Because calyx does not make any guarantee of the order of execution for threads running in parallel, it is impossible for us to determine which thread will access r first for each iteration.
Nondeterminism when running parallel threads is beneficial on the compiler's end, as it will give the compiler more freedom for optimization. However, we sometimes do want to give parallel threads a measure of ordering while still taking advantage of the performance boost of parallelism. The @sync
attribute allows us to do that.
Using the @sync
attribute
Now we want to modify the program above so that in every iteration, thread A always reads after thread B finishes incrementing using the @sync
attribute with the following:
par {
// thread A
while lt.out with comp {
seq {
incr_idx;
@sync(1);
add_r_to_accm;
@sync(2);
}
}
// thread B
while lt.out with comp {
seq {
incr_r;
@sync(1);
@sync(2);
}
}
}
First and foremost, always remember to import "primitives/sync.futil" when using the @sync attribute.
The @sync
syntax can only be marked with empty statements. @sync
means that the thread
marked with a certain value, now called barrier index, for this attribute, must stop and wait for all other threads marked with the same barrier index to arrive, at which point they can proceed.
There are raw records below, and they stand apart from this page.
Simulation summary

Formula, Symmetry, Case, Method, γ_surf [J/m^2]
NaFe2GeN, Cmcm, (112) surface, r²SCAN, 1.01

Simulation summary

Q: What does DFT (PBEsol) give for Pca2_1 HfO2:(Al,Sc) with 6.25% Al and 6.25% Sc on the cation sublattice and 3.12% charge-compensating V_O on the O sublattice (stress-free, one quasi-random Hf28Al2Sc2O62 cell, uniform polarization reversal with oxygen crossing the cation planes, through Pbcm) (remark: the same calculation in r2SCAN+rVV10 missed its lab check; real films switch at far lower fields)?
A: The ideal coercive field from the steepest point of the switching energy profile, forward is 17.4 MV/cm and the intrinsic coercive field from max. dE/dP along the path, backward switching is 15.8 MV/cm.

Q: What does r²SCAN+rVV10 give for HfO2:Ba (Pca2₁, 3.12% cation-site substitution, 1.56% of O sites vacant for charge balance) ((111) film at -3% biaxial strain, one quasi-random Hf31BaO63 cell, uniform polarization reversal through the tetragonal structure) (remark: this method missed its lab check; the tetragonal structure is no minimum here, so the path may pass by others; real films switch at far lower fields)?
A: The ideal coercive field from the steepest point of the switching energy profile, forward is 26.7 MV/cm and the intrinsic coercive field from max. dE/dP along the path, backward switching is 16.0 MV/cm.

Q: What does DFT (PBEsol) give for wurtzite Al0.67Sc0.33N doped with 16.7% B on the cation sites ((0001) film at -2% biaxial strain, one quasi-random Al24Sc16B8N48 cell, uniform polarization reversal through the layered hexagonal structure) (remark: the same calculation in r2SCAN+rVV10 missed its lab check; real films switch at far lower fields)?
A: The ideal coercive field from the steepest point of the switching energy profile, forward is 30.5 MV/cm and the intrinsic coercive field from max. dE/dP along the path, backward switching is 23.0 MV/cm.

Task: estimate the DFT (PBEsol) result for wurtzite Al0.75Sc0.25N with 4.17% Mg on the cation sublattice and 4.17% O on the anion sublattice (stress-free, one quasi-random Al34Sc12Mg2N46O2 cell, uniform polarization reversal through the layered hexagonal structure) (remark: the same calculation in r2SCAN+rVV10 missed its lab check; real films switch at far lower fields).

In the modified program above, we see that incr_idx
and incr_r
must both finish in order for either thread to go forth. Because add_r_to_accm
is executed after incr_idx
in thread A, we know that in each iteration, incr_r
will always increment r
before add_r_to_accm
reads it. We've also inserted another barrier at the end of the while loops for each thread, which essentially means add_r_to_accm
has to finish before either thread enters the next iteration.
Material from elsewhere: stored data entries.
CsNd2CuSe4 (Cmcm) by HSE06 -> volume 29.4 Å³ per atom
NaCu5S3 (P6322) by r²SCAN+rVV10 -> volume 15.7 Å³ per atom
Ni2Tl3 (P-3m1) by r2SCAN -> volume 19.5 Å³ per atom
Cs2CuAlCl2F4 (P21/m) by HSE06 -> volume 30.0 Å³ per atom
Sn7O8 (P21/c) by r2SCAN -> volume 17.9 Å³ per atom
Li4AlB8 (I4/mmm) by r2SCAN -> volume 10.1 Å³ per atom
CaO by r²SCAN+rVV10 -> volume 13.6 Å³ per atom; vs lab value: volume 13.95 Å³/atom (298 K, diffraction)
RaRh2P4 (I4/mmm) by r2SCAN -> volume 19.4 Å³ per atom
Na2Ba7Si2S7 (P21/m) by r2SCAN -> volume 32.0 Å³ per atom
PbTe23S12O84 (P1) by r²SCAN+rVV10 -> volume 14.4 Å³ per atom
Zr5Nb3N8 (Im-3m) by r2SCAN -> volume 11.5 Å³ per atom
KZr2N3 (P-3m1) by r2SCAN -> volume 14.2 Å³ per atom
EuAg16Hg7Ge8Te16Se16 (P2) by r²SCAN+rVV10 -> volume 28.6 Å³ per atom
Mg2SnSiP4 (P1) by r²SCAN+rVV10 -> volume 22.8 Å³ per atom
PdPtGa2 (Fm-3m) by r2SCAN -> volume 14.7 Å³ per atom
Cr2SiB2 (P-4m2) by r2SCAN -> volume 9.6 Å³ per atom
MgHfF6 (R-3) by r2SCAN -> volume 15.0 Å³ per atom
Na2Tl5Ag3Mg2Hg2S14 (C2/m) by r2SCAN -> volume 20.9 Å³ per atom
LaNi4Si (Cmmm) by PBEsol -> volume 13.8 Å³ per atom
GaRh2O6 (P42/mnm) by r2SCAN -> volume 10.2 Å³ per atom
BaLaY4O8 (Pmn21) by r2SCAN -> volume 15.1 Å³ per atom
CoGa2N3 (P-4m2) by r2SCAN -> volume 10.9 Å³ per atom
NaSr3Mn4O12 (P-3m1) by r2SCAN -> volume 11.4 Å³ per atom
ScZr2Ta3C6 (C2/m) by r2SCAN -> volume 11.9 Å³ per atom
spinel Y2CdS4 (Fd-3m) by r2SCAN -> volume 25.4 Å³ per atom
wurtzite AlSb (P63mc) by r²SCAN+rVV10 -> volume 29.2 Å³ per atom; vs lab value: AlSb (F-43m): volume 28.86 Å³/atom (diffraction)
Ca2Fe2O5 (R-3m) by r²SCAN+U -> volume 12.7 Å³ per atom; vs lab value: Ca2Fe2O5 (Pnma): volume 12.40 Å³/atom (diffraction)
KCa2La2Fe2TiSbO12 (P-1) by r2SCAN -> volume 13.7 Å³ per atom
Hf6Al3Ge7Te2 (I-4m2) by r²SCAN+rVV10 -> volume 18.7 Å³ per atom
rhombohedral double perovskite Ba2BiTaO6 by r²SCAN+rVV10 -> volume 15.7 Å³ per atom
MgS (Cm) by r2SCAN -> volume 18.2 Å³ per atom; vs lab value: MgS (Fm-3m): volume 17.61 Å³/atom (diffraction)
Ni6AuGe (P4/mmm) by r2SCAN -> volume 11.7 Å³ per atom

Synchronization in Branches
We can also have "barriers" in if
branches:
par {
// thread 1
while lt.out with comp {
if eq.out with st_0 {
seq {
prod_0;
@sync(1);
switch_to_st_1;
@sync(2);
}
}
else {
seq {
prod_1;
@sync(1);
switch_to_st_0;
@sync(2);
}
}
}
// thread 2
while lt.out with comp {
seq {
@sync(1);
reg_to_mem;
incr_idx;
@sync(2);
}
}
}
}
In this control program, both branches of thread 1 have statements marked with @sync(1)
,
which syncs it up with thread 2.
Be really really careful when using the @sync
attribute in conditional branches!
If the other thread sharing one "barrier" with your thread is blocked unconditionally,
then you would probably want to have the same @sync
value in both branches; since
having the same @sync
value in only one branch would likely lead to a "deadlock"
situation: if thread A is running in the unlocked branch while the thread B
has a "barrier" that is expecting two threads, thread B may never proceed because
thread A never arrives at the "barrier".
More Complex Example
If you want to see a more complex design using @sync
, see
sync-dot-product
Limitations
Currently we only support two threads sharing the same "barrier", i.e., only two threads can have control with the @sync
attribute marked with the same value.